I thinking of upgrading my steel fre road bike to a carbon fork. I have tried a carbon fork in the past, and found it to be somewhat unsteady at high-speed (40 plus mph) descents. I weigh 185 pounds-does weight have a lot to do with the choice of a fork? Any suggestions? Should I just save the money and stay with my tried-and-true steel fork? Steve Weinberger Spokane, Washington
Hmmm. It’s plausible that the carbon fork contributed to the instability you mention. Certainly, carbon is not as stiff as steel or aluminum, so can feel a little twitchy under some circumstances. You may be on the margins for carbon fiber, weight wise-I have a carbon fork on a Cannondale I ride and have never had any high-speed problems, but I also weight 35 pounds less than you do.
Anyway, I think these days the carbon fork makers have dialed in what it takes to make a fork that’s light and responsive yet stable. Try a Profile BRC Road Form ($199) with either an alloy or carbon fiber steerer. Light, but should be fine for fast downhills. So should the Kestrel EMS pro fork, a great buy from Nashbar (www.bikenashbar.com) right now at $179. Either way, here’s a trick to try if you don’t already know it: On fast descents, clamp the top tube between your knees. That will really help settle down the frame and leads to a more stable high-speed run.

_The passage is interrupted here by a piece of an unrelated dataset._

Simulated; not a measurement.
{"formula": "BaSr2BiO6", "space_group": "P2_1/c", "property": "electric field gradients and quadrupole couplings", "method": {"name": "r²SCAN", "program": "dft", "known_error": "In our tests on 74 crystals, none a known magnet or with a U, 83 quadrupole couplings lay typically 10% from the measured ones, but small ones can be far off, and in four salts with nearly degenerate d orbitals Fe's Mössbauer splittings were mostly 1.6 to 3 times too large."}, "notes": ["The gradients are for atoms at rest. Vzz is the tensor's principal value of largest size. A coupling is the size of eQVzz/h, for the isotope's tabulated quadrupole moment Q (Stone, IAEA, INDC(NDS)-0833, 2021, and for Bi arXiv:2503.19488). A site's number counts its element's sites in the structure's order. The gradients are calculated with harder PAW data than usual, which can change the gradients at elements other than Bi by about a tenth.", "Spin–orbit coupling is left out, which can move the gradients at and beside Bi. In our tests it moved some heavy elements' by next to nothing, and Bi's in Bi₂Se₃ by over half.", "The gradients are those of the magnetic state, whose order, uneven filling of the orbitals or slight distortion can give a site a gradient or an asymmetry that the structure's symmetry forbids. Where it makes a site's atoms differ, the largest is given. An NQR line leaves out the hyperfine field of that order, which would split it.", "The remaining notes are on the crystal's structure and ground state.", "r²SCAN can give a metal moments that are too large, or that the real one lacks, and can choose the wrong order."], "caution": "Some of these results are doubtful; see the notes after them.", "structure": {"cell": {"a": 6.066, "b": 6.472, "c": 10.509, "beta": 124.1}, "sites": [["Ba", "2a", 0, 0, 0], ["Sr", "4e", 0.2163, 0.0477, 0.7302], ["Bi", "2d", 0.5, 0, 0.5], ["O", "4e", 0.174, 0.1662, 0.4613], ["O", "4e", 0.2402, 0.738, 0.4033], ["O", "4e", 0.4138, 0.0927, 0.2842]], "relaxed_in": "r²SCAN", "starting_structure": "a calculated one from the Alexandria database"}, "values": {"sites": {"Ba": {"Vzz_1e21_V_per_m2": -14.8, "asymmetry": 0.52, "isotope": "137Ba", "quadrupole_coupling_size_MHz": 84.5, "highest_NQR_line_MHz": 44.1}, "Sr": {"Vzz_1e21_V_per_m2": -6.44, "asymmetry": 0.94, "isotope": "87Sr", "quadrupole_coupling_size_MHz": 47.5, "highest_NQR_line_MHz": 7.32}, "Bi": {"Vzz_1e21_V_per_m2": -15.4, "asymmetry": 0.96, "Vzz_axis": "towards a neighbouring O", "isotope": "209Bi", "quadrupole_coupling_size_MHz": 157, "highest_NQR_line_MHz": 24.1}, "O1": {"Vzz_1e21_V_per_m2": 9.51, "asymmetry": 0.29, "isotope": "17O", "quadrupole_coupling_size_MHz": 5.89, "highest_NQR_line_MHz": 1.74}, "O2": {"Vzz_1e21_V_per_m2": -7.5, "asymmetry": 0.24, "isotope": "17O", "quadrupole_coupling_size_MHz": 4.64, "highest_NQR_line_MHz": 1.38}, "O3": {"Vzz_1e21_V_per_m2": -7.54, "asymmetry": 0.59, "isotope": "17O", "quadrupole_coupling_size_MHz": 4.67, "highest_NQR_line_MHz": 1.32}}}, "ground_state": {"method": "r²SCAN", "program": "dft", "energy_above_hull_meV_per_atom": 123, "magnetic_order": "ferromagnetic", "kind_of_order_is_decided_in_this_method": false}, "notes_on_the_results": {"notes": ["By Löwdin's projections, Bi's p orbital along the axis of Vzz holds 0.57 electrons, and the two across it 0.56 each on average. These counts move charge from anions to cations, so they compare only between sites with like neighbours, and to about 0.03 electron. In our tests an imbalance of under 0.2 electron followed the gradient poorly.", "At Ba, Sr, O1, O2 and O3, a coarser mesh of k-points may change the gradient by up to a quarter, or by 0.04 × 10²¹ V/m² where it is small.", "Where the asymmetry is near 1, Vzz's sign and axis say little.", "The remaining notes are on the crystal's structure and ground state.", "The magnetic order is undecided, since the lowest states are too close to rank with confidence.", "The crystal's carriers and moments are those of holes in its anions' p bands. A functional without exact exchange spreads such holes too far, and so can a hybrid on the same symmetric structure. A real crystal would probably trap them, on single anions or in bonds between two, and not be a magnetic metal."]}, "run_times": {"this_property": ["r²SCAN single point with electric field gradients, 2 runs (20 atoms, spin-polarised, 800 eV cutoff): 3.5 min (280 k-points) and 3.7 min (560 k-points) on 16 vCPUs.", "r²SCAN single point (20 atoms, 280 k-points, spin-polarised): 1.8 min on 16 vCPUs (Intel Xeon).", "Together these used 2.4 vCPU-hours."]}}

The other question is whether the weight savings are worth it. Steel has some heft to it, but is such a nice-riding material that it almost negates the weight penalty. Maybe the thing to do is set aside the almost $200 a carbon fork would cost and use it as a starting point for a new-bike fund, aiming for something that’s aluminum, so you shave weight across the entire frame rather than just the fork. One possibility: Trek’s 1200, which has a super-lightweight frame that weighs a mere 2.85 pounds in 56cm, yet costs just over $1,000 for a built-up bike.